There’s an old adage that recommends that people hope for the best and plan for the worst. The saying is particularly salient for entrepreneurs and is in and of itself a good piece of advice for managing your small business. After all, crisis situations of all kinds can arrive at any time. Small businesses in particular don’t have the economies of scale to weather external shocks or internal drama. Having a plan in place to handle crisis situations before they crop up could mean a great deal to your small business’ success. Here are some tips on how to handle crisis situations.
Gather the team and maintain perspective
Anytime a crisis occurs, an inevitable consequence is the finger pointing that goes on immediately afterwards. While finding the source of the crisis is important to forestall future problems of this magnitude from occurring, assigning blame is often simply an excuse to relieve the pressure from yourself. Strong leadership during crisis situations requires the maintenance of continuity and unity among your team members. Pointing fingers is ultimately a fruitless exercise that will only cause chaos and open hostility among your employees.
Tell the whole truth
Denials or disingenuous attempts at hiding the truth will only make you and your company look that much more guilty. Sometimes, it is better simply to confess to the crisis and your company’s culpability. Being the first one to admit the truth about the situation will empower you and your company to take control of the crisis situation by controlling the spin. Of course, unfavorable facts that have nothing to do with the crisis are better avoided. However, don’t get yourself in more trouble by lying about one thing that eventually leads to a whole web of lies.

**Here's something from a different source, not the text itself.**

at its one k-point. The others are averaged in, and the mean is unsound if they are the majority.", "By our own rule, a cell is partly crystallised if its cations' strongest Bragg peak is over half a perfect crystal's. Glassy ones have 0.15 to 0.4 of it, and some lie between.", "The hybrid's gaps of these glasses can miss those of real films by about 2 eV either way. Silica's is 9.9 eV against a measured 8.9 (Afanas'ev and Stesmans, 2000).", "The quick quench leaves defects in some films, such as molecules of water, or silicon with under four anions."], "this_stack": {"electron_barrier_ev": 2.099, "hole_barrier_ev": 2.817, "r2scan_gap_at_one_k_point_ev": 2.311}, "mean_of_all_stacks": {"electron_barrier_ev": 1.904, "hole_barrier_ev": 3.011, "percent_with_a_gap": 100.0}, "partly_crystallised": false, "strongest_bragg_peak_of_the_cations": 0.223, "closest_pair_across_without_hydrogen": {"atoms": "Se–O", "angstrom": 3.0}, "hydrogens_on_no_anion": 0, "oxygens_with_two_or_more_hydrogens": 0, "quench_ps": 15.3, "structure_from_learned_potential": {"lattice_angstrom": [[11.424, 0.0, 0.0], [-5.712, 9.894, 0.0], [0.0, 0.0, 25.673]], "sites_fractional": [["W", 0.1805, 0.6699, 0.0596], ["Se", 0.8468, 0.3367, 0.9949], ["Se", 0.8469, 0.3349, 0.1248], ["W", 0.3468, 0.0027, 0.0592], ["Se", 0.0134, 0.669, 0.995], ["Se", 0.0149, 0.6709, 0.1249], ["W", 0.1806, 0.1697, 0.0588], ["Se", 0.847, 0.8357, 0.9948], ["Se", 0.8479, 0.8376, 0.1246], ["W", 0.3477, 0.504, 0.0588], ["Se", 0.0134, 0.1694, 0.9943], ["Se", 0.0135, 0.1691, 0.1235], ["W", 0.5135, 0.8364, 0.0594], ["Se", 0.1801, 0.5031, 0.9945], ["Se", 0.1807, 0.5026, 0.1239], ["W", 0.5132, 0.335, 0.0597], ["Se", 0.1802, 0.0026, 0.9941], ["Se", 0.1807, 0.0041, 0.1239], ["W", 0.6806, 0.6711, 0.0602], ["Se", 0.348, 0.3366, 0.9941], ["Se", 0.3476, 0.3373, 0.1228], ["W", 0.8464, 0.0026, 0.0592], ["Se", 0.5151, 0.6703, 0.9945], ["Se", 0.5129, 0.6699, 0.1244], ["W", 0.6801, 0.1695, 0.0595], ["Se", 0.3467, 0.8359, 0.9944], ["Se", 0.347, 0.8369, 0.1244], ["W", 0.8488, 0.5028, 0.0607], ["Se", 0.5137, 0.1696, 0.9944], ["Se", 0.5129, 0.1687, 0.1244], ["W", 0.014, 0.8363, 0.0595], ["Se", 0.6819, 0.5029, 0.9977], ["Se", 0.68, 0.5028, 0.1248], ["W", 0.0132, 0.3361, 0.0593], ["Se", 0.68, 0.003, 0.9944], ["Se", 0.68, 0.0026, 0.1242], ["O", 0.2164, 0.2157, 0.73], ["O", 0.8168, 0.8216, 0.7584], ["Be", 0.6636, 0.3828, 0.445], ["Be", 0.3743, 0.3439, 0.6034], ["Be", 0.8857, 0.6713, 0.3287], ["Be", 0.2815, 0.1013, 0.6483], ["O", 0.8421, 0.3181, 0.6385], ["O", 0.656, 0.417, 0.3874], ["O", 0.8342, 0.7544, 0.4408], ["Be", 0.4207, 0.949, 0.5677], ["Be", 0.8289, 0.4533, 0.6197], ["Be", 0.52, 0.841, 0.4798], ["O", 0.4128, 0.0314, 0.2907], ["Be", 0.1878, 0.0602, 0.4672], ["O", 0.6277, 0.5483, 0.791], ["Be", 0.5751, 0.8793, 0.7148], ["Be", 0.1137, 0.0891, 0.7771], ["O", 0.3037, 0.9041, 0.7962], ["Be", 0.9283, 0.5538, 0.7532], ["O", 0.2733, 0.8433, 0.3723], ["Be", 0.4913, 0.0667, 0.7095], ["O", 0.9991, 0.8341, 0.6821], ["O", 0.4594, 0.1603, 0.8461], ["Be", 0.6104, 0.6274, 0.3128], ["O", 0.7361, 0.6638, 0.6483], ["O", 0.042, 0.2227, 0.393], ["O", 0.8548, 0.9348, 0.3603], ["Be", 0.641, 0.5273, 0.6064], ["Be", 0.3646, 0.2238, 0.8364], ["Be", 0.154, 0.8933, 0.7094], ["O", 0.0113, 0.4997, 0.7169], ["Be", 0.3224, 0.8079, 0.7514], ["O", 0.9822, 0.182, 0.599], ["O", 0.3832, 0.6539, 0.584], ["Be", 0.7578, 0.8209, 0.3256], ["Be", 0.0534, 0.526, 0.5646], ["Be", 0.4583, 0.1766, 0.3214], ["Be", 0.8778, 0.6764, 0.6744], ["O", 0.2504, 0.3952, 0.6049], ["O", 0.5175, 0.9024, 0.542], ["Be", 0.6813, 0.4773, 0.829], ["Ti", 0.1509, 0.8604, 0.4078], ["Be", 0.4418, 0.13, 0.4306], ["O", 0.5565, 0.5384, 0.4415], ["Ti", 0.2074, 0.3704, 0.7305], ["Be", 0.8333, 0.9652, 0.7538], ["Be", 0.4255, 0.9787, 0.3482], ["O", 0.5095, 0.4937, 0.3365], ["Be", 0.4935, 0.7751, 0.3317], ["Ti", 0.9196, 0.279, 0.4154], ["Be", 0.5323, 0.5248, 0.8565], ["Be", 0.5514, 0.1853, 0.5229], ["O", 0.3048, 0.0408, 0.6991], ["Be", 0.6974, 0.1044, 0.7687], ["O", 0.0155, 0.1622, 0.3041], ["O", 0.8771, 0.2543, 0.4796], ["O", 0.4652, 0.2861, 0.758], ["Be", 0.1085, 0.3171, 0.5825], ["Be", 0.0756, 0.6223, 0.6691], ["O", 0.9089, 0.4325, 0.3988], ["Be", 0.0435, 0.4632, 0.7732], ["O", 0.9193, 0.8895, 0.5887], ["O", 0.1443, 0.5769, 0.6226], ["O", 0.0362, 0.6866, 0.4407], ["O", 0.3597, 0.6975, 0.77], ["O", 0.7944, 0.0532, 0.5405], ["O", 0.1589, 0.0117, 0.5242], ["O", 0.9489, 0.4937, 0.8051],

Too many cooks spoil the broth
When a crisis situation erupts, the local media will undoubtedly attempt to get to the bottom and uncover as much dirt as they can. Assign one person at your company to be the spokesperson and implement a strict gag order on the rest of your employees. Too many people speaking publicly could complicate the situation. Additionally, your other employees might not have the full picture of what is going on and say something erroneous.
When faced with a crisis that could ruin their business, many owners go through some version of the psychological stages of grief, this is understandable but ultimately counterproductive: People almost never make good decisions when they’re angry or depressed. Once they’ve regained their objectivity, they can take action to save or reinvent their business. Do away with emotions.
Implement the plan
A strong plan lays out the critical objectives for turning around the business, the paths and timelines to reaching those goals, and the people who are responsible for executing them.
The ability to set aside ego and other considerations to find outside help can be crucial for business owners who lack the right skill set for managing a crisis. Sometimes the owner can’t do this [alone]. It’s triage, and they’re not built to do it. They’re not going to fire friends and family. They’re not going to have[difficult] conversations with customers and vendors. Sometimes they need a professional to ‘block’ for them and have the confidence that they don’t have.
How has your small business handled crisis situations in the past?